*** Opening of PASSAGE SHOWN ***

SMEs: Review market strategies
“We advise SMEs to review their own market strategies and competitive situation and, if necessary, to adapt them as soon as an agreement has been signed and it becomes clear how Switzerland will respond to it,” said Daniel Küng. The manufacturers of machinery, vehicles, instruments, and industrial textiles, for example, would have to compete more intensively with their German competitors. The chemical industry would face intensified competition, especially from companies based in Ireland and Germany. Chocolate and confectionery producers would have to look increasingly to Belgium, Germany, France, Spain, and the Netherlands. If the Trans-Pacific Partnership (TTP), which has already been signed, also comes into effect, the Swiss would also have competitors from the Far East who would have privileged access to the US market.
Furthermore, Swiss suppliers could be at a disadvantage if strict rules of origin are stipulated in the TTIP agreement. European buyers would be more likely to favor EU suppliers. In this case, it would be easier for them to prove an EU origin – and thus benefit from customs exemptions under the TTIP agreement – than install Swiss parts.
About the study
The analyses were carried out by Prof. Dr. Patrick Ziltener from the University of Zurich on behalf of Switzerland Global Enterprise and based on data from UNCOMTRADE 2015. The consequences of any regulatory harmonization between the US and the EU are not considered.

*** Close of PASSAGE SHOWN ***

■ PROBLEM A
According to the passage above, who carried out the analyses for the study?
■ PROBLEM B
List every country that the passage says chocolate and confectionery producers would have to look increasingly to.

*** Opening of RECORD EXCERPTS ***

Relaxed structures from a DFT study of C on Al's site next to interstitial O in Al2O3 (R-3c)

They can include metastable forms, forms that only their symmetry keeps from distorting, and reference structures, such as a clean host or a free molecule. Many lattices were held, and may come from another functional. Learned potentials proposed many of the starting structures, and made any amorphous part.

A supercell with the defect (31 Al, 1 C and 49 O atoms, charge -1), relaxed in r2SCAN:
81
Lattice="4.7596 8.2438 0 9.5191 0 0 4.7596 -2.7479 -8.6642" pbc="T T T"
Al 11.823 3.996 -8.541
Al 14.39 -0.043 -8.409
Al 16.657 4.128 -8.441
Al 9.558 0.052 -8.31
O 12.714 5.682 -7.806
O 12.655 -0.1 -7.563
O 8.068 2.761 -7.584
O 12.815 2.779 -7.563
O 10.256 3.985 -7.554
O 15.01 4.037 -7.59
O 17.4 5.603 -7.577
O 10.502 -1.344 -7.514
O 10.269 1.502 -7.517
O 14.999 1.528 -7.538
O 5.601 -1.322 -7.406
O 7.972 -0.02 -7.432
Al 7.152 1.415 -6.722
Al 11.933 1.38 -6.712
Al 9.541 5.496 -6.749
Al 14.349 5.515 -6.722
Al 7.091 -1.27 -6.345
Al 14.285 2.762 -6.275
Al 11.932 -1.356 -6.244
Al 9.546 2.755 -6.237
O 8.763 -1.51 -5.47
O 11.018 5.509 -5.459
O 11.191 0.125 -5.389
O 6.414 0.162 -5.371
O 8.617 1.419 -5.354
O 13.366 1.397 -5.39
O 11.191 2.636 -5.383
O 6.416 2.659 -5.408
O 8.796 4.245 -5.427
O 13.535 4.248 -5.45
O 15.75 5.482 -5.43
O 4.008 -1.482 -5.348
Al 4.759 0.021 -4.579
Al 9.516 -0.016 -4.584
Al 7.153 4.125 -4.574
Al 11.879 4.141 -4.578
Al 7.153 1.375 -4.077
Al 9.516 5.503 -4.12
Al 14.261 5.475 -4.132
Al 11.888 1.377 -4.035
O 14.985 6.942 -3.378
O 8.07 -0.014 -3.252
O 5.668 4.105 -3.278
O 10.433 4.149 -3.325
O 7.853 5.367 -3.278
O 12.639 5.359 -3.251
O 10.283 6.97 -3.27
O 3.317 0 -3.204
O 5.483 1.257 -3.215
O 10.252 1.259 -3.203
O 12.64 2.84 -3.19
O 7.862 2.857 -3.237
Al 7.086 6.818 -2.48
Al 4.788 2.771 -2.406
Al 9.527 2.807 -2.362
Al 11.937 6.851 -2.405
Al 4.839 -0.126 -1.971
Al 9.516 -0.009 -1.915
Al 7.12 4.06 -1.927
Al 11.89 4.137 -1.906
O 6.198 7.624 -1.175
O 6.466 -0.115 -1.094
O 8.817 1.476 -1.062
O 6.204 2.702 -1.08
O 10.759 3.145 -1.081
O 4.027 3.926 -1.051
O 8.663 4.044 -1.07
O 11.161 5.661 -1.1
O 8.596 6.817 -1.116
O 13.322 6.819 -1.101
O 6.372 5.379 -1.034
O 2.203 1.303 -0.879
O 4.348 1.272 -0.835
C 3.153 0.984 -0.295
Al 9.515 5.437 -0.265
Al 7.181 1.384 -0.223
Al 4.741 5.48 -0.245

A supercell with the defect (31 Al, 1 C and 49 O atoms, charge -1), relaxed in HSE06:
81
Lattice="4.7596 8.2438 0 9.5191 0 0 4.7596 -2.7479 -8.6642" pbc="T T T"
Al 11.821 3.988 -8.548
Al 14.394 -0.046 -8.41
Al 16.657 4.129 -8.441
Al 9.558 0.053 -8.306
O 12.719 5.681 -7.811
O 12.655 -0.1 -7.564
O 8.069 2.761 -7.585
O 12.816 2.778 -7.566
O 10.257 3.986 -7.557
O 15.01 4.037 -7.589
O 17.401 5.604 -7.577
O 10.503 -1.343 -7.512
O 10.27 1.503 -7.516
O 15.001 1.529 -7.539
O 5.6 -1.32 -7.399
O 7.973 -0.019 -7.428
Al 7.154 1.417 -6.722
Al 11.935 1.38 -6.715
Al 9.541 5.496 -6.749
Al 14.352 5.515 -6.722
Al 7.089 -1.266 -6.339
Al 14.286 2.763 -6.276
Al 11.932 -1.355 -6.244
Al 9.547 2.755 -6.236
O 8.763 -1.511 -5.471
O 13.536 4.248 -5.45
O 11.018 5.511 -5.459
O 11.191 0.126 -5.39
O 6.414 0.165 -5.368
O 8.618 1.421 -5.353
O 13.366 1.398 -5.391
O 11.192 2.637 -5.383
O 6.417 2.66 -5.408
O 8.796 4.246 -5.428
O 15.75 5.482 -5.431
O 4.008 -1.481 -5.346
Al 4.757 0.023 -4.581
Al 9.516 -0.015 -4.586
Al 7.153 4.126 -4.576
Al 11.879 4.143 -4.581
Al 7.153 1.376 -4.075
Al 9.516 5.505 -4.12
Al 14.26 5.475 -4.132
Al 11.887 1.379 -4.034
O 14.984 6.942 -3.382
O 8.07 -0.013 -3.252
O 5.667 4.106 -3.278
O 10.432 4.152 -3.328
O 7.851 5.368 -3.28
O 12.639 5.358 -3.251
O 10.284 6.972 -3.27
O 3.319 0.001 -3.207
O 5.481 1.259 -3.213
O 10.251 1.26 -3.204
O 12.64 2.84 -3.19
O 7.86 2.857 -3.236
Al 7.087 6.82 -2.489
Al 4.787 2.773 -2.408
Al 9.525 2.809 -2.364
Al 11.938 6.851 -2.406
Al 4.841 -0.128 -1.971
Al 9.518 -0.008 -1.915
Al 7.117 4.059 -1.925
Al 11.889 4.136 -1.906
O 6.203 7.621 -1.183
O 6.467 -0.115 -1.094
O 8.817 1.475 -1.062
O 6.2 2.7 -1.079
O 10.754 3.146 -1.087
O 4.025 3.924 -1.051
O 8.66 4.044 -1.072
O 11.162 5.661 -1.1
O 8.597 6.814 -1.118
O 13.323 6.819 -1.101
O 6.368 5.375 -1.033
O 2.207 1.301 -0.856
O 4.342 1.264 -0.827
C 3.158 0.971 -0.285
Al 9.515 5.434 -0.27
Al 7.181 1.385 -0.224
Al 4.738 5.48 -0.247

A supercell with the defect (31 Al, 1 C and 49 O atoms, charge -1), relaxed in PBEsol:
81
Lattice="4.7596 8.2438 0 9.5191 0 0 4.7596 -2.7479 -8.6642" pbc="T T T"
Al 11.831 4.005 -8.528
Al 14.385 -0.043 -8.405
Al 16.657 4.127 -8.439
Al 9.561 0.053 -8.313
O 12.705 5.689 -7.807
O 12.655 -0.102 -7.562
O 8.07 2.76 -7.585
O 12.818 2.78 -7.56
O 10.257 3.983 -7.55
O 15.007 4.035 -7.591
O 17.398 5.603 -7.577
O 10.502 -1.344 -7.516
O 10.272 1.506 -7.52
O 14.997 1.527 -7.534
O 5.603 -1.324 -7.408
O 7.97 -0.029 -7.443
Al 7.153 1.411 -6.727
Al 11.934 1.38 -6.714
Al 9.538 5.496 -6.749
Al 14.343 5.516 -6.728
Al 7.092 -1.277 -6.346
Al 14.286 2.761 -6.269
Al 11.93 -1.358 -6.241
Al 9.545 2.754 -6.236
O 8.763 -1.511 -5.469
O 13.534 4.249 -5.452
O 11.018 5.507 -5.457
O 11.191 0.124 -5.389
O 6.417 0.159 -5.374
O 8.615 1.417 -5.358
O 13.364 1.396 -5.386
O 11.191 2.631 -5.382
O 6.417 2.656 -5.407
O 8.796 4.244 -5.426
O 15.748 5.482 -5.429
O 4.008 -1.487 -5.348
Al 4.76 0.017 -4.582
Al 9.514 -0.015 -4.589
Al 7.154 4.124 -4.577
Al 11.882 4.137 -4.578
Al 7.151 1.375 -4.076
Al 9.518 5.5 -4.117
Al 14.263 5.476 -4.129
Al 11.889 1.373 -4.031
O 14.983 6.946 -3.371
O 8.069 -0.013 -3.254
O 5.67 4.103 -3.279
O 10.436 4.146 -3.319
O 7.856 5.361 -3.274
O 12.639 5.358 -3.25
O 10.283 6.971 -3.273
O 3.317 -0.004 -3.201
O 5.481 1.254 -3.216
O 10.248 1.259 -3.205
O 12.639 2.843 -3.192
O 7.865 2.855 -3.237
Al 7.085 6.809 -2.469
Al 4.786 2.767 -2.404
Al 9.53 2.804 -2.36
Al 11.935 6.853 -2.409
Al 4.834 -0.125 -1.968
Al 9.516 -0.008 -1.916
Al 7.122 4.055 -1.93
Al 11.895 4.141 -1.905
O 6.194 7.624 -1.161
O 6.464 -0.112 -1.096
O 8.818 1.477 -1.063
O 6.203 2.701 -1.08
O 10.768 3.146 -1.068
O 4.032 3.93 -1.053
O 8.666 4.034 -1.063
O 11.16 5.664 -1.101
O 8.595 6.817 -1.113
O 13.321 6.821 -1.102
O 6.383 5.383 -1.039
O 2.183 1.302 -0.901
O 4.342 1.283 -0.838
C 3.139 1.002 -0.297
Al 9.517 5.435 -0.265
Al 4.748 5.487 -0.25
Al 7.18 1.383 -0.225

A supercell with the defect (31 Al, 1 C and 49 O atoms, charge -1), relaxed in RPBE:
81
Lattice="4.7596 8.2438 0 9.5191 0 0 4.7596 -2.7479 -8.6642" pbc="T T T"
Al 11.831 4.007 -8.527
Al 14.384 -0.042 -8.404
Al 16.656 4.128 -8.439
Al 9.56 0.055 -8.312
O 12.703 5.683 -7.805
O 12.658 -0.098 -7.561
O 8.065 2.761 -7.585
O 12.814 2.782 -7.558
O 15.008 4.04 -7.591
O 17.4 5.6 -7.577
O 10.498 -1.342 -7.514
O 10.274 1.503 -7.519
O 14.998 1.525 -7.532
O 10.26 3.987 -7.548
O 5.603 -1.328 -7.417
O 7.967 -0.025 -7.448
Al 9.539 5.496 -6.75
Al 7.152 1.411 -6.727
Al 11.934 1.381 -6.712
Al 14.342 5.516 -6.726
Al 7.091 -1.277 -6.35
Al 14.286 2.762 -6.269
Al 11.93 -1.358 -6.241
Al 9.545 2.754 -6.236
O 8.759 -1.508 -5.47
O 13.531 4.246 -5.451
O 11.023 5.508 -5.459
O 11.189 0.121 -5.387
O 6.414 0.155 -5.375
O 8.619 1.416 -5.359
O 13.368 1.397 -5.385
O 11.189 2.635 -5.38
O 6.414 2.66 -5.406
O 8.794 4.241 -5.426
O 15.752 5.481 -5.429
O 4.007 -1.482 -5.349
Al 4.759 0.018 -4.583
Al 9.514 -0.016 -4.589
Al 7.154 4.124 -4.576
Al 11.881 4.138 -4.578
Al 7.151 1.374 -4.076
Al 9.517 5.501 -4.118
Al 14.262 5.474 -4.129
Al 11.888 1.373 -4.03
O 14.985 6.942 -3.371
O 8.065 -0.013 -3.254
O 5.665 4.103 -3.279
O 10.431 4.146 -3.319
O 7.858 5.366 -3.274
O 10.286 6.967 -3.274
O 3.312 -0.004 -3.199
O 5.483 1.258 -3.217
O 10.25 1.263 -3.204
O 12.64 2.838 -3.189
O 7.868 2.851 -3.237
O 12.641 5.361 -3.25
Al 7.082 6.809 -2.466
Al 4.786 2.766 -2.403
Al 9.532 2.804 -2.359
Al 11.936 6.853 -2.409
Al 4.835 -0.129 -1.971
Al 9.514 -0.008 -1.916
Al 7.123 4.055 -1.931
Al 11.895 4.142 -1.904
O 6.19 7.627 -1.157
O 6.464 -0.109 -1.096
O 8.817 1.474 -1.062
O 6.209 2.703 -1.079
O 10.772 3.146 -1.065
O 4.029 3.933 -1.051
O 8.665 4.038 -1.062
O 11.158 5.661 -1.101
O 8.598 6.816 -1.113
O 13.323 6.82 -1.102
O 6.38 5.381 -1.041
O 2.191 1.305 -0.913
O 4.349 1.282 -0.841
C 3.142 1 -0.304
Al 9.517 5.435 -0.264
Al 4.748 5.488 -0.25
Al 7.18 1.384 -0.225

*** Close of RECORD EXCERPTS ***

■ ANSWER SECTION A
Prof. Dr. Patrick Ziltener from the University of Zurich

■ ANSWER SECTION B
Belgium, Germany, France, Spain, and the Netherlands